Ross urged community members to help. "If each one of us makes a commitment to just instill and make changes within our community, then we can really change the future of our community," he said. "We can protect our children, and we can protect our culture."

East St. Louis School District 189 Superintendent Arthur Culver said more funding is needed for the schools to better support students.

"It's time for this state -- and I think the federal government too -- to take bold action when it comes to funding our schools. We have to insist that our legislators have the will and the courage to step up to the plate and change the funding formula for school districts across the state," Culver said. "Achieving equity and excellence for students academically should not be dictated by their zip code."

District 189's vision is to meet students' needs holistically, according to Culver, which includes educational, social, emotional and health needs.

"We want them to get the support necessary so they can graduate from high school ready for college, ready for a career and certainly ready for life," he said.

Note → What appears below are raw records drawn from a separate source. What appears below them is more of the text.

0.07}, "in_rev-vdW-DF2": {"copies_by_their_bonds": {"P to 1 Mo and 1 Si": 16, "P to 3 Mo and 1 Si": 8}, "bonds_to_the_slab_Å": {"P–Mo": "2.44 to 2.66", "P–Si": "2.27 to 2.51"}, "to_the_nearest_other_copy_Å": "2.16 to 2.48", "contacts_of_bonding_length_between_copies": {"P–P": 48}, "mean_bader_charge_e": -0.33, "work_function_eV": 4.58, "largest_move_of_a_slab_atom_Å": 0.24, "the_last_copy_is_bonded": "P to 3 Mo and 1 Si", "the_last_copy's_wavenumbers_cm-1": "180 239 344", "structure_Å": "P 0.87 1.24 0.75; P 0.87 9.71 0.75; P 4.86 6.89 0.75; P 8.86 4.06 0.75; P 2.75 5.77 2.04; P 6.74 2.94 2.04; P 10.73 0.12 2.04; P -1.25 8.59 2.04; P 8.50 1.69 2.04; P -3.48 10.16 2.04; P 0.51 7.34 2.03; P 4.51 4.51 2.03; P -0.53 5.37 2.03; P 3.47 2.55 2.04; P 3.47 11.02 2.04; P 7.46 8.20 2.04; P 1.24 4.13 2.03; P 5.24 1.31 2.03; P 5.23 9.78 2.03; P 9.23 6.96 2.03; P 3.12 8.65 0.75; P 7.11 5.82 0.75; P -0.88 3.00 0.75; P 3.12 0.18 0.75"}}, {"copies": 25, "per_nm²": 18.5, "each_further_copy_eV": {"rev-vdW-DF2": 1.2, "r²SCAN+rVV10": 1.41, "optB88-vdW": 1.08, "RPBE": 1.48, "range": "0.40 eV, 31% of their mean size (0.33 eV without RPBE)", "signs": "agree"}, "mean_of_all_copies_eV": {"rev-vdW-DF2": -0.31, "r²SCAN+rVV10": -0.22, "optB88-vdW": -0.19, "RPBE": 0.13}, "in_rev-vdW-DF2": {"copies_by_their_bonds": {"P to 1 Si": 8, "P to 3 Mo and 2 Si": 6, "P to 2 Mo and 2 Si": 5, "P to 1 Mo and 1 Si": 3, "P to 1 Mo": 2, "P to 2 Mo and 1 Si": 1}, "bonds_to_the_slab_Å": {"P–Mo": "2.34 to 3.08", "P–Si": "2.30 to 2.79"}, "to_the_nearest_other_copy_Å": "2.14 to 2.38", "contacts_of_bonding_length_between_copies": {"P–P": 38}, "mean_bader_charge_e": -0.25, "work_function_eV": 4.68, "largest_move_of_a_slab_atom_Å": 0.46, "the_last_copy_is_bonded": "P to 1 Si", "the_last_copy's_wavenumbers_cm-1": "160 252 326", "structure_Å": "P 5.25 10.24 2.41; P 8.17 9.15 1.59; P 2.30 7.99 2.43; P 6.14 5.10 2.19; P 7.91 5.84 1.14; P 2.79 5.69 2.13; P 11.15 0.08 2.34; P 7.95 0.81 1.68; P -1.65 7.69 1.43; P 9.80 5.74 2.35; P 0.94 9.07 0.94; P -1.84 9.59 2.50; P 3.65 3.37 1.61; P 1.85 11.34 2.33; P 0.50 5.53 2.04; P 1.35 0.86 0.84; P 8.83 3.68 0.74; P 5.94 2.24 1.60; P 3.56 0.24 0.84; P 10.08 2.13 2.31; P 0.00 3.49 1.63; P 1.70 2.35 2.47; P 3.60 8.57 0.77; P 4.96 6.53 0.88; P 6.43 8.28 2.56"}}], "denser_layers": "With 26 copies PET-MAD's relaxations left no such layer: a copy rose out of contact with the slab (31 starts); one of the slab's atoms left its site (1 start). DFT didn't try that count. So the last row is where the search ended, and a real layer may saturate before or after it.", "lower_structures": ["In rev-vdW-DF2, with 24 in the cell, a start in which a copy rose out of contact with the slab ended 1.13 eV a cell lower, so that layer is at best metastable.", "In rev-vdW-DF2, with 25 in the cell, a start in which a copy rose out of contact with the slab ended 2.32 eV a cell lower, so that layer is at best metastable."], "whether_the_methods_agree_on_further_copies": {"margin_eV": 0.05, "on_each_member's_sign": {"agree": 8, "disagree": 1, "too_close_to_tell": 1}, "on_each_pair's_order": {"agree": 41, "disagree": 0, "too_close_to_tell": 4}}, "run_times": ["a search for a fragment's layers with the learned potential PET-MAD (100 atoms): 3,707 s on 16 vCPUs (AMD EPYC).", "anneals by molecular dynamics, and relaxations with a learned potential, and not DFT, 10 runs (73 to 97 atoms): 31 to 121 s each on one shared H100.", "relaxations with a learned potential, and not DFT, 10 runs (73 to 97 atoms): 1 to 3 s each on one shared H100.", "rev-vdW-DF2 relaxation of a slab in our DFT code, 40 runs (72 to 97 atoms): 31 to 447 s each on 16 vCPUs (AMD EPYC).", "rev-vdW-DF2 single point on a slab in our DFT code, with a search for lower electronic states, 12 runs (72 to 97 atoms): 19 to 477 s each on 16 vCPUs (AMD EPYC).", "r²SCAN+rVV10 single point on a slab in our DFT code, with a search for lower electronic states, 11 runs (72 to 97 atoms): 95 to 193 s each on 16 vCPUs (AMD EPYC).", "optB88-vdW single point on a slab in our DFT code, with a search for lower electronic states, 11 runs (72 to 97 atoms): 30 to 75 s each on 16 vCPUs (AMD EPYC).", "RPBE single point on a slab in 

0.8233, 0.2163, 0.5374], ["Si", 0.4926, 0.8701, 0.8514], ["Si", 0.9468, 0.6201, 0.5652], ["Si", 0.5242, 0.7866, 0.766], ["O", 0.1657, 0.9078, 0.729], ["O", 0.6716, 0.1966, 0.8893], ["O", 0.525, 0.7561, 0.5796], ["O", 0.4257, 0.0279, 0.6065], ["Si", 0.8765, 0.7387, 0.6553], ["O", 0.6465, 0.0622, 0.9777], ["Si", 0.4681, 0.357, 0.5232], ["O", 0.6239, 0.7751, 0.868], ["O", 0.7918, 0.5636, 0.5633], ["O", 0.7543, 0.2539, 0.4415]]}, "definitions": "The barrier for holes is the channel's valence edge less the insulator's, and that for electrons is the insulator's conduction edge less the channel's. By our own rule, the glass's valence edge passes over one filled level for every 20 anions, which in oxides usually puts it 0.2 to 0.7 eV under the highest, and with nitrogen can put it further. Its conduction edge passes over up to as many empty levels that are spread over fewer than ten atoms.", "run_times": ["r²SCAN and HSE06 on the channel's crystal in our DFT code (8 atoms): 9 s on 16 vCPUs (AMD EPYC).", "melt, quench and vibrations of the glass with PET-MAD, 6 runs (117 atoms): 2,438 to 2,602 s each on 4 vCPUs (AMD EPYC).", "r²SCAN relaxation of the glass in our DFT code, 6 runs (117 atoms): 114 to 294 s each on 16 vCPUs (AMD EPYC, Intel Xeon).", "levels of the glass in our DFT code, once with HSE06 and twice with dielectric-dependent PBE0, 6 runs (117 atoms): 205 to 374 s each on 16 vCPUs (AMD EPYC, Intel Xeon).", "melt and quench of the insulator on the channel with PET-MAD, 10 runs (243 atoms): 647 to 1,453 s each on 16 vCPUs (AMD EPYC, Intel Xeon).", "r²SCAN relaxation of the stack in our DFT code, 10 runs (243 atoms): 64 to 118 s each on 16 vCPUs (AMD EPYC, Intel Xeon)."]}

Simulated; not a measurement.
{"formula": "BAs", "crystal": "BAs", "space_group": "F-43m", "property": "how much a point defect lowers the lattice thermal conductivity", "of": {"defect": "Ni on B's site", "site": "4a (0, 0, 0)", "charge": -1, "unpaired_electrons": 2, "guest's_distance_from_that_site_in_r²SCAN_Å": 0.1, "masses_amu": {"Ni": 58.7, "B": 10.8}, "1e20_per_cm3_as_percent_of_the_atoms": 0.14}, "series": ["Defects on B's site in BAs, at a charge of −1, as scatterers of heat", "Ni on B's site in BAs, at each charge, as a scatterer of heat", "Ni on B's site in different crystals, at a charge of −1, as a scatterer of heat"], "method": {"programs": "VASP 6.6.1 for the forces, phono3py 4.13 for three-phonon scattering and the Boltzmann equation, FourPhonon 1.3 for four-phonon scattering, and our own scripts for isotope scattering (by Tamura's formula), relaxations, force constants and T-matrix", "steps": ["The defect's spin and starting structure were taken from a separate search of ours in VASP, among several structures. By that search's energies in r²SCAN, set against HSE06's band edges, this is its stable charge for Fermi levels from 0.88 to 1.77 eV above the valence-band top, in a gap of 1.83 eV.", "It was relaxed in r²SCAN in supercells of 64 and 216 sites, and from r²SCAN's structure in HSE06 and in PBEsol in 64, each at that method's own lattice constants, in a uniform background charge, with its spin held. Since one k-point can distort a defect in the small supercell, r²SCAN relaxed it there with 4 symmetric ones, and the force that one alone then leaves was taken out of the other two methods' relaxations. Its distances and stretching constants are given for the large supercell in r²SCAN, and for the small one in the other two.", "In each of those, force constants were calculated for the guest and its first neighbours, and for any far-moved or spin-bearing atoms and their neighbours, by moves of ±0.02 Å, with symmetry used for equivalent atoms. In r²SCAN's small supercell that was done for the nearest 17 atoms, out to about the second neighbours, and every method takes the outer ones' part from there. HSE06 and PBEsol take the change from the small supercell to the large one from r²SCAN. Further out, to about 9 Å, the change in the force constants comes from the defect's strain and the pure crystal's third-order constants.", "Each phonon's rate of scattering is the T-matrix's, which holds to all orders for one defect in an endless crystal (after Mingo and others, 2010). It's averaged over the defect's orientations, multiplied by the concentration, and added to the phonon's other rates. Mass and bonds interfere, so their separate parts don't add up to the whole. For long waves the rate goes as the square of the frequency times the density of states. A resonance here is a peak at which the rate is at least five times that law's, and at least twice what the first Born approximation's trend would give. Only the highest peak is tested, and one whose rate is far below the most that a resonant mode can scatter isn't counted. That rule is rough. In a test on about 400 of the weaker peaks that pass it, nine in ten had a channel whose phase shift passes π/2, as a resonant mode's does. But so did most of those that fall just short, so where no clear resonance is found there may still be a resonant mode. A verdict at a band's edge can also depend on our grid of frequencies.", "The pure crystal was relaxed in each method, at 0 K and with no thermal expansion. HSE06's was relaxed in r²SCAN with the hybrid's change in the forces and stress added, as found in a supercell of 64 atoms.", "Its harmonic force constants come from moving each atom by ±0.02 Å, in r²SCAN in a supercell of 216 atoms. HSE06's and PBEsol's are those, plus the method's own difference from r²SCAN in 64 atoms. Each supercell has one k-point, away from Γ, and a cutoff of 420 eV. The dipoles' long-range part has VASP's Born charges in PBEsol, and the electronic permittivity in r²SCAN from our DFT code.", "Its third- and fourth-order constants were fitted to the forces in small, randomly shaken supercells, in r²SCAN and in PBEsol. HSE06 has no fit of its own. It takes r²SCAN's, with the third order multiplied by 1.04, the ratio of the two methods' cubic forces in one shaken supercell.", "The conductivity is the lattice's alone, with three-phonon, four-phonon and natural isotope scattering, and is a mean over directions unless one is named. Relaxation times were summed over 29,791 wavevectors, with a correction of ours for the longer waves that this mesh misses. That takes the crystal's own rates to fall as the square of the frequency. Against a mesh four times as fine near Γ, in r²SCAN, it put pure Si's conductivity 3% too high, and a strong scatterer's there 8% too high at 1e20 per cm³ and 15 to 19% at 1e21. What the full solution of the Boltzmann equation adds to them was taken as a ratio from 9,261 wavevectors, and the tunnelling between branches was added."], "known_error": "This method missed our pass mark against measurements at 300 K. For 11 impurities that give few free carriers, r²SCAN's added thermal resistivity is typically off by a factor of 1.6, either way, where the mark was 1.5. The worst is off by 2.8, and the conductivity itself typically by 16%. Of 21 pairs of their samples that differ clearly, 16 are in the right order. A twelfth impurity gave no result. It's much worse for dopants that give free carriers. For five in Si, 3C-SiC and GaN, the measured added resistivity is typically four times r²SCAN's, and can be far more, probably because the carriers' own scattering is left out. So these values aren't those of a crystal with that many free carriers. The change in the force constants is cut off beyond the nearest atoms, in every method alike. Against r²SCAN's own forces for a frozen sound wave, on ten dopants, that put the bonds' part of the scattering off by about 10% in the middle of the acoustic band, and by a typical factor of 1.5 (2.7 at worst) at the lowest frequencies tested, either way. Against published calculations of 12 defects, r²SCAN's added resistivity is within 35% for nine. For three shallow dopants it's about two to five times smaller than theirs, which we haven't explained."}, "results": {"r²SCAN": {"mean_conductivity_at_300_K_without_free_carriers_W_per_m_K": {"pure": 1450, "1e17 per cm³": 1410, "1e18 per cm³": 1150, "1e19 per cm³": 459, "1e20 per cm³": 90.4, "1e21 per cm³": 17.1}, "defects_per_cm3_that_lower_it_by": {"a tenth": 4e+17, "half": 4.2e+18}, "with_1e20_defects_per_cm3": {"fall_at_300_K_percent": 94, "added_thermal_resistivity_at_300_K_m_K_per_kW": 10, "conductivity_at_300_K_with_part_of_the_scattering_W_per_m_K": {"the change of mass alone": 304, "the change of the bonds alone": 100}, "other_conductivities_W_per_m_K": {"at 200 K": {"pure": 2630, "with_defects": 98.5}, "at 400 K": {"pure": 889, "with_defects": 83.9}, "at 600 K": {"pure": 440, "with_defects": 73.2}, "with boundaries that limit free paths to 20 nm, at 300 K": {"pure": 24.7, "with_defects": 17.2}, "with boundaries that limit free paths to 100 nm, at 300 K": {"pure": 111, "with_defects": 40.4}, "with boundaries that limit free paths to 1000 nm, at 300 K": {"pure": 616, "with_defects": 64.5}}, "below_which_half_of_the_heat_is_carried_by_relaxation_times_at_300_K": {"frequency_THz": {"pure": 5.6, "with_defects": 5.3}, "free_path_nm": {"pure": 880, "with_defects": 80}}, "mean_scattering_rates_of_phonons_at_300_K_per_ns": {"1.5 THz": {"by_the_defects": 90, "by_their_mass_alone": 0.1, "by_their_bonds_alone": 41, "in_the_pure_crystal": 4.0}, "2 THz": {"by_the_defects": 450, "by_their_mass_alone": 0.36, "by_their_bonds_alone": 580, "in_the_pure_crystal": 8.4}, "3 THz": {"by_the_defects": 49, "by_their_mass_alone": 2.8, "by_their_bonds_alone": 82, "in_the_pure_crystal": 8.2}, "4 THz": {"by_the_defects": 110, "by_their_mass_alone": 20, "by_their_bonds_alone": 63, "in_the_pure_crystal": 4.8}, "6 THz": {"by_the_defects": 70, "by_their_mass_alone": 18, "by_their_bonds_alone": 66, "in_the_pure_crystal": 3.8}, "8 THz": {"by_the_defects": 62, "by_their_mass_alone": 8.5, "by_their_bonds_alone": 56, "in_the_pure_crystal": 9.3}}}, "resonance": {"frequency_THz": 1.8}, "the_guest's_neighbours": [{"to": "1 As", "distance_Å": 2.2, "stretching_constant_eV_per_Å2": 11.7}, {"to": "3 As", "distance_Å": 2.21, "stretching_constant_eV_per_Å2": 10.6}], "B's_neighbours_in_the_pure_crystal": [{"to": "4 As", "distance_Å": 2.07, "stretching_constant_eV_per_Å2": 8.2}], "principal_stiffnesses_against_moving_that_atom_alone_eV_per_Å2": {"Ni": [13.7, 13.7, 20.0], "B in the pure crystal": [16.8, 16.8, 16.8]}}, "HSE06": {"mean_conductivity_at_300_K_without_free_carriers_W_per_m_K": {"pure": 1630, "1e17 per cm³": 1570, "1e18 per cm³": 1240, "1e19 per cm³": 459, "1e20 per cm³": 77.6, "1e21 per cm³": 10.1}, "defects_per_cm3_that_lower_it_by": {"a tenth": 3.3e+17, "half": 3.5e+18}, "with_1e20_defects_per_cm3": {"fall_at_300_K_percent": 95, "added_thermal_resistivity_at_300_K_m_K_per_kW": 12, "conductivity_at_300_K_with_part_of_the_scattering_W_per_m_K": {"the change of mass alone": 326, "the change of the bonds alone": 85.9}, "other_conductivities_W_per_m_K": {"at 200 K": {"pure": 2820, "with_defects": 77.7}, "at 400 K": {"pure": 1020, "with_defects": 75.0}, "at 600 K": {"pure": 510, "with_defects": 68.5}, "with boundaries that limit free paths to 20 nm, at 300 K": {"pure": 25.3, "with_defects": 17.5}, "with boundaries that limit free paths to 100 nm, at 300 K": {"pure": 114, "with_defects": 41.4}, "with boundaries that limit free paths to 1000 nm, at 300 K": {"pure": 656, "with_defects": 66.8}}, "below_which_half_of_the_heat_is_carried_by_relaxation_times_at_300_K": {"frequency_THz": {"pure": 5.7, "with_defects": 5.6}, "free_path_nm": {"pure": 980, "with_defects": 64}}, "mean_scattering_rates_of_phonons_at_300_K_per_ns": {"1.5 THz": {"by_the_defects": 23, "by_their_mass_alone": 0.097, "by_their_bonds_alone": 38, "in_the_pure_crystal": 3.4}, "2 THz": {"by_the_defects": 21, "by_their_mass_alone": 0.34, "by_their_bonds_alone": 33, "in_the_pure_crystal": 7.0}, "3 THz": {"by_the_defects": 28, "by_their_mass_alone": 2.7, "by_their_bonds_alone": 30, "in_the_pure_crystal": 7.5}, "4 THz": {"by_the_defects": 120, "by_their_mass_alone": 19, "by_their_bonds_alone": 58, "in_the_pure_crystal": 4.8}, "6 THz": {"by_the_defects": 77, "by_their_mass_alone": 19, "by_their_bonds_alone": 73, "in_the_pure_crystal": 3.5}, "8 THz": {"by_the_defects": 71, "by_their_mass_alone": 8.4, "by_their_bonds_alone": 65, "in_the_pure_crystal": 8.4}}}, "resonance": {"frequency_THz": 0.44}, "the_guest's_neighbours": [{"to": "4 As", "distance_Å": 2.21, "stretching_constant_eV_per_Å2": 11.7}], "B's_neighbours_in_the_pure_crystal": [{"to": "4 As", "distance_Å": 2.06, "stretching_constant_eV_per_Å2": 8.9}], "principal_stiffnesses_against_moving_that_atom_alone_eV_per_Å2": {"Ni": [13.5, 13.5, 19.9], "B in the pure crystal": [17.8, 17.8, 17.8]}}, "PBEsol": {"mean_conductivity_at_300_K_without_free_carriers_W_per_m_K": {"pure": 1260, "1e17 per cm³": 1220, "1e18 per cm³": 1010, "1e19 per cm³": 429, "1e20 per cm³": 89.3, "1e21 per cm³": 17.9}, "defects_per_cm3_that_lower_it_by": {"a tenth": 4.5e+17, "half": 4.8e+18}, "with_1e20_defects_per_cm3": {"fall_at_300_K_percent": 93, "added_thermal_resistivity_at_300_K_m_K_per_kW": 10, "conductivity_at_300_K_with_part_of_the_scattering_W_per_m_K": {"the change of mass alone": 303, "the change of the bonds alone": 98.2}, "other_conductivities_W_per_m_K": {"at 200 K": {"pure": 2260, "with_defects": 99.6}, "at 400 K": {"pure": 776, "with_defects": 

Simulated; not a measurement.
{"formula": "KNa2Tl3I6", "space_group": "C2/m", "property": "Bader charges", "method": {"name": "r²SCAN+rVV10, with Bader's analysis of the density", "program": "our DFT code", "known_error": "In our tests on over 100 crystals, our DFT code's and VASP's mean charges of an element differed by 0.01 e in the median, and by about 0.3 e at most, in perchlorates, where our DFT code's match a calculation with all the electrons."}, "notes": ["A Bader charge is not an oxidation state: in a salt it's usually smaller, and in an alloy it also counts how the atoms share the space.", "Our own script averages the atoms' charges, and gives any maximum of the density on a bond between two like atoms of a non-metal or metalloid to those atoms.", "The values leave out spin–orbit coupling.", "The remaining notes are on the crystal's structure and ground state.", "Without spin–orbit coupling, the gap in r²SCAN+rVV10 of a halide of Tl or Pb is typically about 10% too narrow.", "With spin–orbit coupling a gap in r²SCAN+rVV10 is usually too narrow, so it needn't be nearer the real one than the gap without."], "structure": {"cell": {"a": 21.007, "b": 4.759, "c": 9.71, "beta": 104.53}, "sites": [["K", "2a", 0, 0, 0], ["Na", "4i", 0.3296, 0, 0.6636], ["Tl", "2c", 0, 0, 0.5], ["Tl", "4i", 0.3369, 0, 0.1713], ["I", "4i", 0.17, 0, 0.102], ["I", "4i", 0.1723, 0, 0.5696], ["I", "4i", 0.4878, 0, 0.7451]], "relaxed_in": "r²SCAN+rVV10", "starting_structure": "a calculated one from the Alexandria database"}, "values": {"mean_charges_e": {"K": 0.81, "Na": 0.87, "Tl": 0.59, "I": -0.72}, "mean_basin_volumes_Å3": {"K": 21.7, "Na": 10.7, "Tl": 33.9, "I": 54.2}}, "ground_state": {"method": "r²SCAN+rVV10", "program": "our DFT code", "energy_above_hull_meV_per_atom": 23, "magnetic_order": "none"}, "repeats": [{"of": "Bader's analysis", "report": ["The program critic2 divided VASP's r²SCAN+rVV10 density of our DFT code's structure among the atoms by Bader's method.", "Bader charges, in e, as each element's mean: K +0.81, Na +0.87, Tl +0.59 and I −0.72."]}], "run_times": {"this_property": ["Our DFT code, r²SCAN+rVV10 single point with Bader charges (12 atoms, 96 k-points): 20 s on 16 vCPUs (Intel Xeon)."]}}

Dunbar Elementary School Parent Teacher Association President Martha Young said parents need to pay more attention to their children and be actively involved in their lives.

"I've always said children are our hope for the future, but they are part of our right now," Young said. "And we need to treat them as if they are our right now instead of ignoring them a lot of time.

"Parents need to step up to the plate and do what they need to do for their children" she added. "We have left the parents out too long. Our parents need to develop more parenting skills so our children can do better."

Young said parents need to be more stern with children at times. "We have to learn to tell our children no sometimes," she said.